10. A lattice structure formed with at least one variation of the unit cell of claim 1, wherein the variation includes removal of at least one of the fourteen struts.

11. A unit cell of claim 1 further comprising a web coupled between two of the struts.

12. A unit cell of claim 1 further comprising a planar structure supported by at least two of the struts.

13. A unit cell of claim 1 wherein the single unit truss is positioned at a centroid of the unit cell.

14. A unit truss for a lattice structure comprising:

a junction; and

fourteen struts coupled to the junction, six of the struts being mutually orthogonal at junctions of the mutually orthogonal struts, and eight of the inner struts oriented diagonally relative to each of the six mutually orthogonal struts.

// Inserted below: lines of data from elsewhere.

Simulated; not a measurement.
{"formula": "EuPdSbO6", "space_group": "P-31c", "property": "electric field gradients and quadrupole couplings", "method": {"name": "r²SCAN", "program": "dft", "known_error": "In our tests on 74 crystals, none a known magnet or with a U, 83 quadrupole couplings lay typically 10% from the measured ones, but small ones can be far off, and in four salts with nearly degenerate d orbitals Fe's Mössbauer splittings were mostly 1.6 to 3 times too large."}, "notes": ["The gradients are for atoms at rest. Vzz is the tensor's principal value of largest size. A coupling is the size of eQVzz/h, for the isotope's tabulated quadrupole moment Q (Stone, IAEA, INDC(NDS)-0833, 2021).", "Spin–orbit coupling is left out, which can move the gradients at and beside Eu and Sb. In our tests it moved some heavy elements' by next to nothing, and Bi's in Bi₂Se₃ by over half.", "The remaining notes are on the crystal's structure and ground state.", "r²SCAN puts Eu's filled 4f levels too high, which narrows the gap of a compound of divalent Eu or closes it, and its volume can be 5% too small. It also binds trivalent Eu too weakly, by about 0.6 eV for each Eu atom beyond its usual error, in our test against measurement.", "Beside the open 4f shell of trivalent Ce, Eu or Yb, the gap in r²SCAN usually opens at the 4f levels, and was 4 to 8 times too narrow in our tests on five oxides.", "r²SCAN can choose the wrong magnetic order, or give one to a crystal that really has none."], "caution": "The crystal's structure or ground state is in some doubt; see the notes after the results.", "values": {"sites": {"Eu": {"Vzz_1e21_V_per_m2": null}, "Pd": {"Vzz_1e21_V_per_m2": null}, "Sb": {"Vzz_1e21_V_per_m2": 5.19, "asymmetry": 0.09, "Vzz_axis": "along c", "isotope": "121Sb", "quadrupole_coupling_size_MHz": 68.2, "highest_NQR_line_MHz": 20.4}, "O": {"Vzz_1e21_V_per_m2": -11.8, "asymmetry": 0.65, "isotope": "17O", "quadrupole_coupling_size_MHz": 7.29, "highest_NQR_line_MHz": 2.04}}}, "structure": {"cell": {"a": 5.204, "c": 10.031}, "sites": [["Eu", "2b", 0, 0, 0], ["Pd", "2c", "1/3", "2/3", 0.25], ["Sb", "2d", "2/3", "1/3", 0.25], ["O", "12i", 0.0008, 0.3622, 0.6408]], "relaxed_in": "r²SCAN", "starting_structure": "a guess, made by putting other elements into another crystal's structure, and relaxing or resizing it with learned potentials"}, "ground_state": {"method": "r²SCAN", "program": "dft", "energy_above_hull_meV_per_atom": 0, "magnetic_order": "ferromagnetic", "kind_of_order_is_decided_in_this_method": false}, "notes_on_the_results": {"notes": ["In 10²¹ V/m², Vzz comes out as −7.57 (asymmetry 0.64) at Eu. That isn't given as a value, since the f shell isn't half full, and this calculation can't be relied on for which of its orbitals are filled.", "In 10²¹ V/m², Vzz comes out as −1.43 (asymmetry 0.01) at Pd. That isn't given as a value, since it's what is left of large parts that cancel, on which our codes have disagreed.", "By Löwdin's projections, Sb's p orbital along the axis of Vzz holds 0.57 electrons, and the two across it 0.60 each on average. These counts move charge from anions to cations, so they compare only between sites with like neighbours, and to about 0.03 electron. In our tests an imbalance of under 0.2 electron followed the gradient poorly.", "The gradients are those of the magnetic state, whose order, uneven filling of the orbitals or slight distortion can give a site a gradient or an asymmetry that the structure's symmetry forbids. Where it makes a site's atoms differ, the largest is given. Vzz runs from −11.8 to −10.6 at O. An NQR line leaves out the hyperfine field of that order, which would split it.", "The remaining notes are on the crystal's structure and ground state.", "Its Eu has a moment of about 6 μB, which marks it as trivalent, or nearly so. The real trivalent ion has no moment in its ground state, since its orbital moment, which is left out here, cancels its spin. r²SCAN also puts its one empty majority-spin 4f level at or just above the Fermi level, which closes any real gap or makes it far too narrow.", "A distortion to a lower symmetry strains the crystal by up to 0.3% and shifts atoms by up to 0.01 Å, which is averaged out in the structure that is given."]}, "run_times": {"this_property": ["r²SCAN single point with electric field gradients (72 atoms, 48 k-points, spin-polarised): 33 min on 32 vCPUs (Intel Xeon).", "r²SCAN single point (72 atoms, 48 k-points, spin-polarised): 16 min on 32 vCPUs (AMD EPYC).", "Together these used 26 vCPU-hours."]}}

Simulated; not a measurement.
{"formula": "MgNi6Si6", "space_group": "P6/mmm", "property": "optical response and colour of a metal", "method": {"name": "r²SCAN", "program": "dft", "known_error": "In our tests on 21 metals, its reflectance near 633 nm missed the measured one by 4 percentage points in the median, but by 19 to 28 in copper, TiN and AuAl₂, and in an earlier test by 38 in VN."}, "notes": ["The spectrum is that of independent particles, without local fields or spin–orbit coupling. The free electrons' damping isn't calculated, but taken as 0.1 eV. The transitions between bands are smeared by 0.1 eV, and their lifetimes, which would smooth peaks and dips, are left out.", "A reflectance is a flat surface's at normal incidence, and the colour is that of its mirror reflection in daylight. They and ε are means over polarisations. The film is free-standing and has that mean ε, and the sunlight is AM1.5G. The sphere is far smaller than the wavelength, and a value for a range is a mean over photon energy. The dip is the lowest clear local minimum from 390 to 750 nm, and its place is only rough.", "The lowest plasmon is taken as the first energy at which ε₁ rises through zero with an ε₂ under 2, or under 5 if that zero is sharp. The strongest peak of energy loss can lie far higher. Over 8 eV ε₁ often grazes zero, so the plasmon can be many eV wide, and another zero could have counted. Its energy hasn't been tested against measurement."], "structure": {"cell": {"a": 4.856, "c": 7.593}, "sites": [["Mg", "1a", 0, 0, 0], ["Ni", "6i", 0.5, 0, 0.2505], ["Si", "2c", "1/3", "2/3", 0], ["Si", "2d", "1/3", "2/3", 0.5], ["Si", "2e", 0, 0, 0.3462]], "relaxed_in": "r²SCAN", "starting_structure": "a calculated one from the Materials Project"}, "values": {"unscreened_plasma_energy_of_free_electrons_eV": 4.11, "least_unscreened_plasma_energy_over_polarisations_eV": 3.14, "polarisation_of_plasmon_and_onset": "along c", "lowest_plasmon_eV": 20.43, "interband_onset_eV": null, "reflectance_percent": {"450 nm": 43, "550 nm": 45, "633 nm": 53, "650 nm": 54}, "permittivity_at_633_nm": {"ε1": -0.4, "ε2": 18}, "dip_in_reflectance": {"wavelength_nm": 410, "reflectance_percent": 41}, "interband_ε2": {"0.5 eV": 51, "0.75 eV": 50, "1 eV": 25, "1.25 eV": 21, "1.5 eV": 24, "2 eV": 17, "3 eV": 12, "5 eV": 15}, "plasmonic_quality_−ε1/ε2_at_633_nm": 0.02, "colour_CIELAB": {"L*": 74, "a*": 4, "b*": 5, "C*": 6}, "sunlight_absorbed_by_an_opaque_piece_percent": 46, "daylight_through_a_10_nm_film_percent": 30, "width_of_hyperbolic_range_eV": 0.0, "absorption_of_a_small_sphere_in_water_um2_per_um3": {"400 to 700 nm": 15, "700 to 1350 nm": 5.1}, "mean_interband_ε2_from_800_to_2500_nm": 33}, "ground_state": {"method": "r²SCAN", "program": "dft", "energy_above_hull_meV_per_atom": 65, "magnetic_order": "none"}, "notes_on_the_results": {"notes": ["The free electrons' plasma energy is 4.11 eV (3.1 across c and 5.6 along c). The plasmon is given for light polarised along c, where the crystal conducts best. That polarisation's ε₁ first rises through zero at 2.22 eV, but with an ε₂ of 13 that is too damped to count as a plasmon. The lowest zero that is sharp, or has little loss, is the plasmon at 20.43 eV.", "Up to 8 eV, the mean ε₂ of the transitions between bands has local peaks of 50 at 0.6 eV and 15 at 4.9 eV. For light polarised along c, the ε₂ of the transitions between bands is already over 1 at 0.3 eV, the lowest energy that is looked at, so no onset is given. A clear window, in which it stays under 1 just above the plasmon, is looked for only where the plasmon lies under 5 eV.", "At 633 nm, by axis, ε is 2.3 + 18i across c and −5.8 + 19i along c. Depending on the polarisation, it reflects 49% across c and 59% along c, a contrast of 10 points.", "The absorption of a small sphere of it in water has no strong, clear peak between 0.5 and 5 eV, but rises to 33 μm² per μm³ by 5 eV. The sphere's plasmon needs ε₁ near −3.5 and a small ε₂.", "From 1.03 eV to 2.22 eV, ε₁ is negative for one polarisation and positive for another, and that is the widest of several such stretches. But to count as hyperbolic it has to be larger in size than ε₂ in both, and no such range is 0.05 eV wide. Within that stretch it comes nearest at 1.22 eV, where ε is 9.6 + 19i across c and −15 + 29i along c."]}, "run_times": {"this_property": ["r²SCAN single point with independent-particle optics (13 atoms, 486 k-points, 81 empty bands): 35 min on 4 vCPUs (AMD EPYC)."]}}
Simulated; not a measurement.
{"formula": "RbHgInBr4", "space_group": "C2/m", "property": "relaxed structure and formation energy", "method": {"name": "r²SCAN+rVV10", "program": "our DFT code"}, "notes": ["The values with spin–orbit coupling rest on a further run, with no atom moved. All the others leave it out. In our tests on six compounds, our DFT code and VASP differed by 0.01 eV per atom on average in the coupling's effect on the formation energy.", "The hull is built from a list of measured and predicted phases of these elements, in the same method. Most of those were relaxed by a learned potential and then loosely by DFT, which in a few left the potential's cell as it was.", "A label such as Br1 counts that element's sites, in the structure's order.", "The formation energy is relative to bcc Rb, solid Hg, fcc In and solid Br₂.", "Our list of phases has no other structure of this formula, so none was compared.", "The gap of a halide in r²SCAN+rVV10 is typically 25 to 35% too narrow, by our tests."], "caution": "Some of these results are doubtful; see the notes after them.", "values": {"formation_energy_eV_per_atom": -1.091, "energy_above_hull_meV_per_atom": 82, "cohesive_energy_eV_per_atom": 2.54, "band_gap_eV": 1.86, "gap_is_direct": false, "least_direct_gap_eV": 2.07, "density_g_per_cm3": 4.58, "volume_Å3_per_atom": 37.31, "magnetic_order": "none", "formation_energy_with_spin_orbit_eV_per_atom": -1.077, "band_gap_with_spin_orbit_eV": 1.86, "least_direct_gap_with_spin_orbit_eV": 2.07, "dimensions_of_bonding": 3, "is_polar": false, "nearest_neighbours_Å": {"In–Br": 2.51, "Hg–Hg": 3.32, "Rb–Br": 3.49}, "neighbours": {"Rb": "9 Br at 3.49 to 4.00 Å", "Hg": "1 Hg at 3.32 Å", "In": "4 Br (3 at 2.51 and 1 at 2.54 Å) [InBr₄ tetrahedron, angles 105 to 112°]", "Br1": "1 In at 2.51 Å and 2 Rb at 3.49 and 3.67 Å", "Br2": "1 In at 2.54 Å and 3 Rb (1 at 3.66 and 2 at 4.00 Å)", "Br3": "1 In at 2.51 Å and 2 Rb at 3.58 and 3.60 Å"}, "lowest_mixture_of_other_formulas": [{"formula": "Rb3In2Br9", "space_group": "P6_3/mmc", "share_of_atoms": 0.667, "formation_energy_eV_per_atom": -1.471, "structure_is_from": "Alexandria"}, {"formula": "InBr3", "space_group": "C2/m", "share_of_atoms": 0.191, "formation_energy_eV_per_atom": -1.007, "structure_is_from": "the Materials Project"}, {"formula": "Hg", "share_of_atoms": 0.143}], "energy_above_that_mixture_meV_per_atom": 82}, "structure": {"cell": {"a": 16.512, "b": 7.594, "c": 8.719, "beta": 107.17}, "sites": [["Rb", "4i", 0.1896, 0, 0.2244], ["Hg", "4i", 0.5095, 0, 0.8156], ["In", "4i", 0.1477, 0, 0.6917], ["Br", "4i", 0.0407, 0, 0.8447], ["Br", "4i", 0.2917, 0, 0.9039], ["Br", "8j", 0.1326, 0.2668, 0.5154]], "relaxed_in": "r²SCAN+rVV10", "before_relaxation": {"source": "a calculated one from the Alexandria database", "space_group": "C2/m", "cell": {"a": 17.865, "b": 8.088, "c": 9.054, "beta": 109.18}, "sites": [["Rb", "4i", 0.1827, 0, 0.2454], ["Hg", "4i", 0.491, 0, 0.8011], ["In", "4i", 0.1564, 0, 0.7284], ["Br", "4i", 0.0489, 0, 0.856], ["Br", "4i", 0.2894, 0, 0.9487], ["Br", "8j", 0.1449, 0.2514, 0.5522]]}}, "notes_on_the_results": {"notes": ["DFT reaches this structure both by itself and after a learned potential has taken the relaxation's first steps. No distortion of lower symmetry was looked for, except any that an order of spins or orbitals brings, so the crystal may be unstable against one.", "The crystal's relaxation moved far from the starting structure.", "No moments survive from a start with parallel spins.", "The band gap is indirect, from a point near k = (0.17, 0.47, 0.45) to a point near k = (0.56, 0, 0.2). The least direct gap lies at a point near k = (0.56, 0, 0.2). Here k is in the reciprocal axes of the conventional cell."], "on_the_method": {"known_error": "On compounds with a large volume per atom in our tests, it missed measured formation enthalpies by 0.06 eV per atom and volumes by 1.7% on average. Its competing phases and elements may have used any of our builds. Put on one zero, their energies agreed within 0.13 meV per atom in nine of ten, but about one magnetic run in fifty ended in another state."}}, "run_times": {"relaxation_and_ground_state": ["The learned potential PET-MAD, first guess at the structure, which DFT may not use (14 atoms): 10 s on 4 vCPUs (AMD EPYC).", "Our DFT code, r²SCAN+rVV10 single point (14 atoms, 3×3×3 k-mesh, spin-polarised): 14 s on 16 vCPUs (Intel Xeon).", "Our DFT code, r²SCAN+rVV10 single point, 2 runs (14 atoms): 10 s (15 k-points) and 19 s (16 k-points, spin-polarised) on 4 vCPUs (Intel Xeon).", "Our DFT code, r²SCAN+rVV10 relaxation, 4 runs (14 atoms): from 4 s (15 k-points, 2 steps) to 17 s (100 k-points, 2 steps) on 16 vCPUs, summing to 54 s.", "Our DFT code, r²SCAN+rVV10 single point with band energies, 3 runs (14 atoms, 3×3×3 k-mesh): from 4 s (bands at 15 k-points) to 5 s (bands at 37 k-points) on 16 vCPUs (AMD EPYC), summing to 14 s.", "Our DFT code, r²SCAN+rVV10+SOC single point with band energies (14 atoms, 15 k-points, bands at 13 k-points): 16 s on 16 vCPUs (Intel Xeon).", "Together these used 29 vCPU-minutes."]}}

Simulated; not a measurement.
{"formula": "Tl4GeSe4", "space_group": "C2/c", "property": "refractive index and optical absorption", "method": {"name": "r²SCAN+rVV10 by independent particles, moved to HSE06's gap, without excitons, local fields, phonons or spin–orbit coupling", "program": "dft", "known_error": "In our tests on 54 crystals with direct gaps over 1.2 eV, it missed the refractive index measured below the gap by 3% on average, while Abbe numbers were about a quarter too high, and absorption near the edge was often only half the measured."}, "notes": ["If p, d or f levels of Tl form a band edge, spin–orbit coupling mixes them, which can brighten a weak or forbidden transition, though not one that parity forbids, and can shrink the spread between polarisations.", "The onsets share the error of HSE06's gap. In our tests on 56 compounds of Tl, Pb or Bi, HSE06 without spin–orbit coupling missed the measured gap by 0.5 eV on average, and was usually too wide.", "Coordinates of k are in the reciprocal axes of the conventional cell.", "The remaining notes are on the crystal's structure and ground state.", "The gap in r²SCAN+rVV10 is typically 20 to 30% too narrow, by our tests.", "With spin–orbit coupling a gap in r²SCAN+rVV10 is usually too narrow, so it needn't be nearer the real one than the gap without."], "caution": "Some of these results are doubtful; see the notes after them.", "values": {"refractive_index_at_long_wavelengths": 3.13, "electronic_permittivity": 9.83, "refractive_index_at_589_nm": 4.07, "refractive_index_at_589_nm_by_polarisation": {"at 5° from a": 3.79, "along b": 4.14, "nearly perpendicular to the ab plane": 4.27}, "birefringence_at_long_wavelengths": 0.137, "birefringence_at_589_nm": 0.471, "abbe_number": null, "onset_of_direct_absorption_at_1_per_μm_eV": 1.93, "onset_above_band_gap_eV": 0.37, "onset_of_direct_absorption_at_10_per_μm_eV": 2.16, "direct_absorption_at_589_nm_per_μm": 6.4, "efficiency_of_an_ideal_solar_cell_0.5_μm_thick_by_direct_absorption_percent": 21.5}, "structure": {"cell": {"a": 11.704, "b": 7.328, "c": 24.921, "beta": 99.88}, "sites": [["Tl", "4a", 0, 0, 0], ["Tl", "4e", 0, 0.169, 0.25], ["Tl", "8f", 0.1089, 0.2193, 0.8205], ["Tl", "8f", 0.192, 0.4602, 0.5016], ["Tl", "8f", 0.1902, 0.1307, 0.6645], ["Ge", "8f", 0.0621, 0.3772, 0.1239], ["Se", "8f", 0.0145, 0.3459, 0.5753], ["Se", "8f", 0.1042, 0.1911, 0.3811], ["Se", "8f", 0.1537, 0.4575, 0.2128], ["Se", "8f", 0.1989, 0.2181, 0.0822]], "relaxed_in": "r²SCAN+rVV10", "starting_structure": "a calculated one from the Materials Project"}, "ground_state": {"method": "r²SCAN+rVV10", "program": "dft", "energy_above_hull_meV_per_atom": 0, "magnetic_order": "none"}, "notes_on_the_results": {"notes": ["Every transition is moved up by 0.32 eV, which makes the least direct gap 1.56 eV, as in HSE06. That is also its band gap.", "The transition across r²SCAN+rVV10's least direct gap, at the zone-boundary point k = (1, 0, 0), is weak: its Kane energy 2|p|²/m is 0.48 eV, as a mean over polarisations. The first transition at that point whose mean Kane energy is 1 eV or more lies 1.09 eV higher.", "Direct absorption that is under 1 per μm, but can still matter in a thick piece, begins at the least direct gap of 1.56 eV.", "Some polarisation reaches 1 per μm at 1.91 eV, and at 1.99 eV all of them do, a spread of 0.08 eV. The first polarisation lies at 39° from c and the last at 8° from c, 47° apart.", "Up to 9 eV, the mean ε₂, smoothed by 0.1 eV, has a peak of 14 at 3.5 eV.", "Light of 589 nm lies above the direct gap, so the index there is the real part of a complex one, which we haven't tested and which can change fast with the wavelength. The mean index rises by 0.3679 from 656 to 486 nm, for an Abbe number of 8.4, which doesn't count, since the crystal absorbs at or near those wavelengths.", "Sunlight (AM1.5G) offers 27.0 mA/cm² above the band gap of 1.56 eV, of which a film 500 nm thick on a mirror, with no reflection at its front, absorbs 18.7. With only the radiative loss of a perfect absorber with that gap, a film's efficiency would be 21.5%.", "Spin–orbit coupling, which is left out, narrows the least direct gap by 0.13 eV, and may move the onsets by as much.", "The remaining notes are on the crystal's structure and ground state.", "The ground state's band edges weren't searched for again with spin–orbit coupling, so its gap with that may be too wide."]}, "run_times": {"this_property": ["HSE06 single point with band energies (36 atoms, 9 k-points, bands at 5 k-points): 77 s on 32 vCPUs (Intel Xeon).", "r²SCAN+rVV10 single point with independent-particle optics (36 atoms, 16 k-points, 445 bands, k·p interpolation between the k-points): 53 s on 16 vCPUs (AMD EPYC).", "r²SCAN+rVV10 single point with independent-particle optics (36 atoms, 16 k-points, 1 k-point for the optics, 56 empty bands): 33 s on 16 vCPUs (AMD EPYC).", "Together these used 64 vCPU-minutes."]}}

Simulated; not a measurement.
{"formula": "Mg2TaPd3Sb3", "space_group": "Cc", "property": "refractive index and optical absorption", "method": {"name": "r²SCAN by independent particles, moved to HSE06's gap, without excitons, local fields, phonons or spin–orbit coupling", "program": "dft", "known_error": "In our tests on 54 crystals with direct gaps over 1.2 eV, it missed the refractive index measured below the gap by 3% on average, while Abbe numbers were about a quarter too high, and absorption near the edge was often only half the measured."}, "notes": ["If p, d or f levels of Sb form a band edge, spin–orbit coupling mixes them, which can brighten a weak or forbidden transition, though not one that parity forbids.", "The onsets share the error of HSE06's gap. In our tests on nine compounds of Pd, Pt or Ir without moments, none an oxide, fluoride or chloride, HSE06 missed the measured gap by 0.3 eV on average, either way.", "Coordinates of k are in the reciprocal axes of the conventional cell."], "caution": "The crystal's structure or ground state is in some doubt; see the notes after the results.", "structure": {"cell": {"a": 7.692, "b": 13.285, "c": 7.682, "beta": 109.58}, "sites": [["Mg", "4a", 0, 0.0835, 0], ["Mg", "4a", 0.0048, 0.2506, 0.5002], ["Ta", "4a", 0.0048, 0.4165, 0.0011], ["Pd", "4a", 0.3655, 0.4162, 0.1222], ["Pd", "4a", 0.3832, 0.2429, 0.6227], ["Pd", "4a", 0.3877, 0.076, 0.1342], ["Sb", "4a", 0.2469, 0.0834, 0.7545], ["Sb", "4a", 0.2554, 0.2466, 0.2496], ["Sb", "4a", 0.257, 0.4133, 0.7482]], "relaxed_in": "r²SCAN", "starting_structure": "a calculated one from the Open Quantum Materials Database"}, "values": {"refractive_index_at_long_wavelengths": 4.53, "electronic_permittivity": 20.5, "refractive_index_at_589_nm": 4.35, "refractive_index_at_589_nm_by_polarisation": {"nearly perpendicular to the bc plane": 4.2, "at 5° from c": 4.3, "along b": 4.55}, "birefringence_at_long_wavelengths": 0.059, "birefringence_at_589_nm": 0.349, "abbe_number": null, "onset_of_direct_absorption_at_1_per_μm_eV": 0.94, "onset_above_band_gap_eV": 0.34, "onset_of_direct_absorption_at_10_per_μm_eV": 1.06, "direct_absorption_at_589_nm_per_μm": 44, "efficiency_of_an_ideal_solar_cell_0.5_μm_thick_by_direct_absorption_percent": 15.6}, "ground_state": {"method": "r²SCAN", "program": "dft", "energy_above_hull_meV_per_atom": 0, "magnetic_order": "none"}, "notes_on_the_results": {"notes": ["Every transition is moved up by 0.19 eV, which makes the least direct gap 0.85 eV, as in HSE06. The band gap in HSE06 is 0.60 eV, and without phonons nothing is absorbed between the two.", "The transition across r²SCAN's least direct gap, at the zone-boundary point k = (0, 1, 0), is weak: its Kane energy 2|p|²/m is 0.21 eV, as a mean over polarisations. The first transition at that point whose mean Kane energy is 1 eV or more lies 1.45 eV higher.", "The polarisations' onsets lie close together: their spread, from where one reaches 1 per μm to where all do, is 0.04 eV.", "Up to 8 eV, the mean ε₂, smoothed by 0.1 eV, has peaks of 18 at 2.2 eV and 18 at 3.3 eV.", "Light of 589 nm lies above the direct gap, so the index there is the real part of a complex one, which we haven't tested and which can change fast with the wavelength. The mean index doesn't rise from 656 nm to 486, where it is 4.37 and 3.80, so it has no Abbe number.", "Sunlight (AM1.5G) offers 62.0 mA/cm² above the band gap of 0.60 eV, of which a film 500 nm thick on a mirror, with no reflection at its front, absorbs 51.3 by direct transitions. With only the radiative loss of a perfect absorber with that gap, a film's efficiency would be 15.6%.", "The remaining notes are on the crystal's structure and ground state.", "Without spin–orbit coupling, a narrow gap in r²SCAN of a compound of Sb, Te, Hg or Tl can be too wide as well as too narrow."]}, "run_times": {"this_property": ["HSE06 single point with band energies (18 atoms, 36 k-points, bands at 6 k-points): 79 s on 16 vCPUs (AMD EPYC).", "r²SCAN single point with independent-particle optics (18 atoms, 100 k-points, 243 bands, k·p interpolation between the k-points): 1.8 min on 16 vCPUs (AMD EPYC).", "r²SCAN single point with independent-particle optics (18 atoms, 100 k-points, 1 k-point for the optics, 66 empty bands): 45 s on 16 vCPUs (AMD EPYC).", "Together these used 62 vCPU-minutes."]}}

15. The unit truss of claim 14, wherein at least one of the struts has a cross-sectional shape that varies along the strut.

16. The unit truss of claim 14, wherein the six mutually orthogonal struts are arranged to bear tensile and compressive loads applied to the unit truss, and the eight diagonally-oriented struts are arranged to bear shear loads applied to the unit truss.

17. The unit truss of claim 14, wherein the six mutually orthogonal struts are made of a first material and the eight diagonally-oriented struts are made of a second, different material.

18. A lattice formed with at least one of the unit trusses of claim 14.

19. The unit truss of claim 14, wherein the junction is configured to minimize stress on the struts.

20. The unit truss of claim 14, wherein the junction is hollow.

21. A lattice structure comprising:

a unit cell of material having a plurality of struts that absorb loads selected from a group consisting of tensile loads, compressive loads, and shear loads; and

a dual cell of material enclosing the unit cell, the dual cell represented in part by intersections between a unit cell and octahedra.

22. The lattice structure of claim 21, further comprising ligaments that couple the dual cell to the unit cell.